Exercise instructions – According to the text passage on the Endangered Species Act, how many species have been delisted because they recovered since the act's final passage in 1973?

Text passage –
There are 1,197 species of plants and animals in the United States listed as threatened or endangered. Since final passage of the Endangered Species Act in 1973, 11 species have been delisted as a result of their recovery; seven species have been declared extinct; and nine other species have been delisted after finding the original data was incorrect.

Of the 10 to 30 million species estimated to exist on the planet today, scientists estimate that 17,000 become extinct every year. That is not an alarming figure. Most of the species that ever existed are today extinct from natural processes.

Though science debates how much government actually had to do with it, the Endangered Species Act (ESA) can certainly flaunt its poster successes in the bald eagle or the peregrine falcon, even while ignoring that it was the elimination of pesticides such as DDT, and the work of the private Peregrine Fund, that deserve the credit.

But the key to understanding the ESA today is in that “surrogate” issue. Most of the species listed are considered in danger because of habitat loss, and the most frequently “lost” habitat involves fresh water.
Which brings us to what has always been the bottom line in the West. If the West had been blessed with nearly the same general distribution of rivers and waterways found east of the Mississippi, this would surely be a different nation, and no such disputes over “public land” could possibly have endured over more than a century. In the West, as Mark Twain observed, “Whiskey is for drinking. Water is for fighting.”

Given information –
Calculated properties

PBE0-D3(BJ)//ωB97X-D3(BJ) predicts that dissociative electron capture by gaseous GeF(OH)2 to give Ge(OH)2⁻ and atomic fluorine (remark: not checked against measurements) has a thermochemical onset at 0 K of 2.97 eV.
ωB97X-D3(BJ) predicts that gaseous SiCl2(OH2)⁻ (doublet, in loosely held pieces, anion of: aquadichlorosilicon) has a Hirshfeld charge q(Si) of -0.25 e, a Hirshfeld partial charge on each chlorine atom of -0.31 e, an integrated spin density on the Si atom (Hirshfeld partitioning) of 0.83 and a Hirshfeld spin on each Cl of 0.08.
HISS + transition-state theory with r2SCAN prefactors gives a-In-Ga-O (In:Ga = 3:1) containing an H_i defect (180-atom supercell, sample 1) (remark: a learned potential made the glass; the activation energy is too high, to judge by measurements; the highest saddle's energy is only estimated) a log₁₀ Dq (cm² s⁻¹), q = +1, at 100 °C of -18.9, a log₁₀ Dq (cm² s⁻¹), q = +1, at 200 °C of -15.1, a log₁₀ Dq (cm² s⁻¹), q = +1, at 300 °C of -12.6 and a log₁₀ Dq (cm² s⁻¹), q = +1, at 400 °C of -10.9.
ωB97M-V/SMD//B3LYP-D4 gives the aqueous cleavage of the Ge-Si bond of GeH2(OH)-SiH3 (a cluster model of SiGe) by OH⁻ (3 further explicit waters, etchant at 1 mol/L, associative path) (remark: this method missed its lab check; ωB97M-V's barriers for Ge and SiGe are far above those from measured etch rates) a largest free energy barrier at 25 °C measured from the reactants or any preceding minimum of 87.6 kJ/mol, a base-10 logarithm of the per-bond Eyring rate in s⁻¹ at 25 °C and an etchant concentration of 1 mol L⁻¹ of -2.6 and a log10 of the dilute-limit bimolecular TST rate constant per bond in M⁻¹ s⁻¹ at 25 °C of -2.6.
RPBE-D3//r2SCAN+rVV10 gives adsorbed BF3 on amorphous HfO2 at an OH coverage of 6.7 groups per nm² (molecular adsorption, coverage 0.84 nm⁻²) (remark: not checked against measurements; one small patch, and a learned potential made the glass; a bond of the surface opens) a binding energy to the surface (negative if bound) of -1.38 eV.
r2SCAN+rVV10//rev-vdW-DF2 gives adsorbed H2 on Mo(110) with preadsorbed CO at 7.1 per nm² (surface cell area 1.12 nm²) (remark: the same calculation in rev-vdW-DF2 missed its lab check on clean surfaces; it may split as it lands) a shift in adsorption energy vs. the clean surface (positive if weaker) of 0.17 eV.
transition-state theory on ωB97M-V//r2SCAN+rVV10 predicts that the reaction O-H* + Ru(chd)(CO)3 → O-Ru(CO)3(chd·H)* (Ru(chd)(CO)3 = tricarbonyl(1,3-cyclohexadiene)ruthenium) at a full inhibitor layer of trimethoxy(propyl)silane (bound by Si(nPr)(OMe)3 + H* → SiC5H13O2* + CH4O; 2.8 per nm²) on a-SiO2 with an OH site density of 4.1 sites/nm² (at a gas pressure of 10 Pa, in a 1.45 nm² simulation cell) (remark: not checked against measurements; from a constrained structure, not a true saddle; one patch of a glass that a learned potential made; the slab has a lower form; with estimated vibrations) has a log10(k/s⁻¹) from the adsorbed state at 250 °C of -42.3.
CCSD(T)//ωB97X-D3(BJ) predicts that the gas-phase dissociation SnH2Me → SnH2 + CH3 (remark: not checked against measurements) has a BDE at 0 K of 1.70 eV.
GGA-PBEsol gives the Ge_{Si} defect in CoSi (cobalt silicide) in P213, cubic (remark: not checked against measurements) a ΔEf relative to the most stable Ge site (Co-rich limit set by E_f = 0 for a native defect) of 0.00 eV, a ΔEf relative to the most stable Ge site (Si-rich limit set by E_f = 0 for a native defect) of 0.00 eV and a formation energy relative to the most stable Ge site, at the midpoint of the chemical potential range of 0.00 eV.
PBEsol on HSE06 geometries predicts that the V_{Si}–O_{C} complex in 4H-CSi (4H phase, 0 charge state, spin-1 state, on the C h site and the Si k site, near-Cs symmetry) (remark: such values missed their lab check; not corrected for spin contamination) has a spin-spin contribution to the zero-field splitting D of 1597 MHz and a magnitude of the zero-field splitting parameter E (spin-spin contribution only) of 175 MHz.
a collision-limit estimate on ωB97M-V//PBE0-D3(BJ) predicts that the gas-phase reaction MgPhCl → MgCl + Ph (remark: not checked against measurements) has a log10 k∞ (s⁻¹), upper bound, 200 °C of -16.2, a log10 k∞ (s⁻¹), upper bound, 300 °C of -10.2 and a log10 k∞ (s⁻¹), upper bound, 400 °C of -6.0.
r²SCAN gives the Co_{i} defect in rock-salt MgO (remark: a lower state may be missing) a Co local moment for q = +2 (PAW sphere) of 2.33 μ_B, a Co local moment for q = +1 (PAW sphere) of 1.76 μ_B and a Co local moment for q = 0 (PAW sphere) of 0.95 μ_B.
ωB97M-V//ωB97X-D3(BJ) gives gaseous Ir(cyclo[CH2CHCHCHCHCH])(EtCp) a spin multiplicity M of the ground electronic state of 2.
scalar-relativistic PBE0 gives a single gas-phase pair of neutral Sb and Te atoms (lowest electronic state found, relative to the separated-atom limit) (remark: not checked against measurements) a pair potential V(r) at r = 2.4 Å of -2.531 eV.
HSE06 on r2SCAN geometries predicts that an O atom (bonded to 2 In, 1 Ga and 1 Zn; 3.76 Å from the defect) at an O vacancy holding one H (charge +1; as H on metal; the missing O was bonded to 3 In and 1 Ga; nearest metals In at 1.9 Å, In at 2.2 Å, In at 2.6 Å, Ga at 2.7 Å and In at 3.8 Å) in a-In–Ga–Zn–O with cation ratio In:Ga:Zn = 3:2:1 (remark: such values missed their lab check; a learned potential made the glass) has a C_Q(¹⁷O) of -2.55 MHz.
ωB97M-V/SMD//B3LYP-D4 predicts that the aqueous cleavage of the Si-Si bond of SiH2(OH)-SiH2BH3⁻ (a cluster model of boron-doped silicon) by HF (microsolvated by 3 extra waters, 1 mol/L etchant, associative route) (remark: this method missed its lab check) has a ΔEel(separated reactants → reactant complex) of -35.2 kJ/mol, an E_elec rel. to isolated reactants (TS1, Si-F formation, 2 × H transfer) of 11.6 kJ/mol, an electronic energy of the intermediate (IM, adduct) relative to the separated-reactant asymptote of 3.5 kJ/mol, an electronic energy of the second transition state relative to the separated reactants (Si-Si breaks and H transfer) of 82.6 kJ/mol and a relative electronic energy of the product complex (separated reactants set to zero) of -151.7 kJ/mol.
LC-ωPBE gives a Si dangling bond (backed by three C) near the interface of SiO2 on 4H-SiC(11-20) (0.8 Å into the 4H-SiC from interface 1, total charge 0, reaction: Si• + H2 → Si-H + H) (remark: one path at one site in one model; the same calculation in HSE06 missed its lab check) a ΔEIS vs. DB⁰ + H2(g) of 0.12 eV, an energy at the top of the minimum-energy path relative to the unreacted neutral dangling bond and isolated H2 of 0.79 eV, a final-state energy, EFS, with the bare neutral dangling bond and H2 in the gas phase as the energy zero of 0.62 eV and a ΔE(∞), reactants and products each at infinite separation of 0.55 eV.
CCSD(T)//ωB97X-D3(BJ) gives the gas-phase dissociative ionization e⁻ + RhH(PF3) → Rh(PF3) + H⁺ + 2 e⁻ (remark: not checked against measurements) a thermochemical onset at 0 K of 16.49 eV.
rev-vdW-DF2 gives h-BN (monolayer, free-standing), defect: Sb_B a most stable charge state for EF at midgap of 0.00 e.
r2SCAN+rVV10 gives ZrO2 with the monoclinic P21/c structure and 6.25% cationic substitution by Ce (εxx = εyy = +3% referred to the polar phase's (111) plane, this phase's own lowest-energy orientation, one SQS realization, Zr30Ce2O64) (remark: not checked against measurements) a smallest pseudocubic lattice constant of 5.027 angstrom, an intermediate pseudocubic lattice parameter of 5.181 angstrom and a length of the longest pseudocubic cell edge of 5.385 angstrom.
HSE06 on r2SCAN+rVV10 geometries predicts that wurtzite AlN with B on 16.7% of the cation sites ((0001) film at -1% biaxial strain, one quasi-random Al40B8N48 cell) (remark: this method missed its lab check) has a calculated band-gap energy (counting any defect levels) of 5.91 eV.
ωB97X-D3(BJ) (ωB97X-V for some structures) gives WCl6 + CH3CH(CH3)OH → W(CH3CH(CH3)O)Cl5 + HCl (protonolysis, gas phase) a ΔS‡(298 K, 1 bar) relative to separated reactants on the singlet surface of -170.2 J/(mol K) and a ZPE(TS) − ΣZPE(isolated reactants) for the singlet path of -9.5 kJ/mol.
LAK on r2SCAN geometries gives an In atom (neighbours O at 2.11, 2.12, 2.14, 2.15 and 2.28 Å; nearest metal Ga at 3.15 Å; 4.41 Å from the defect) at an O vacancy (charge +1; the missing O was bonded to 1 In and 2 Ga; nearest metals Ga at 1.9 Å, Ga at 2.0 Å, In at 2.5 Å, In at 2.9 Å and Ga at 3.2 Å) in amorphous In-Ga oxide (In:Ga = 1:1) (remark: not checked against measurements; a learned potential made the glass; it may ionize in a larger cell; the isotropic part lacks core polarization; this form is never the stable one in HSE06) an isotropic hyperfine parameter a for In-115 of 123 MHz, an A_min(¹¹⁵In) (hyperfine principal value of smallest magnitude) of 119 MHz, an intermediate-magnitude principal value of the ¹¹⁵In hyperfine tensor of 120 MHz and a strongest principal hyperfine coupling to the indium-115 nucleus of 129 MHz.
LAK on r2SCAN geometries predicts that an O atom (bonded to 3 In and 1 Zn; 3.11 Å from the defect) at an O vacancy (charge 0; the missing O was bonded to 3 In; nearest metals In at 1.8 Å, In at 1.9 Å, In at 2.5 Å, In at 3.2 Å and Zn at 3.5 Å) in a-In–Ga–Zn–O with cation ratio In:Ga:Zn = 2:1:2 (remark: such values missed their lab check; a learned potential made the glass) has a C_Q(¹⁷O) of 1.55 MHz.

Result – 11 species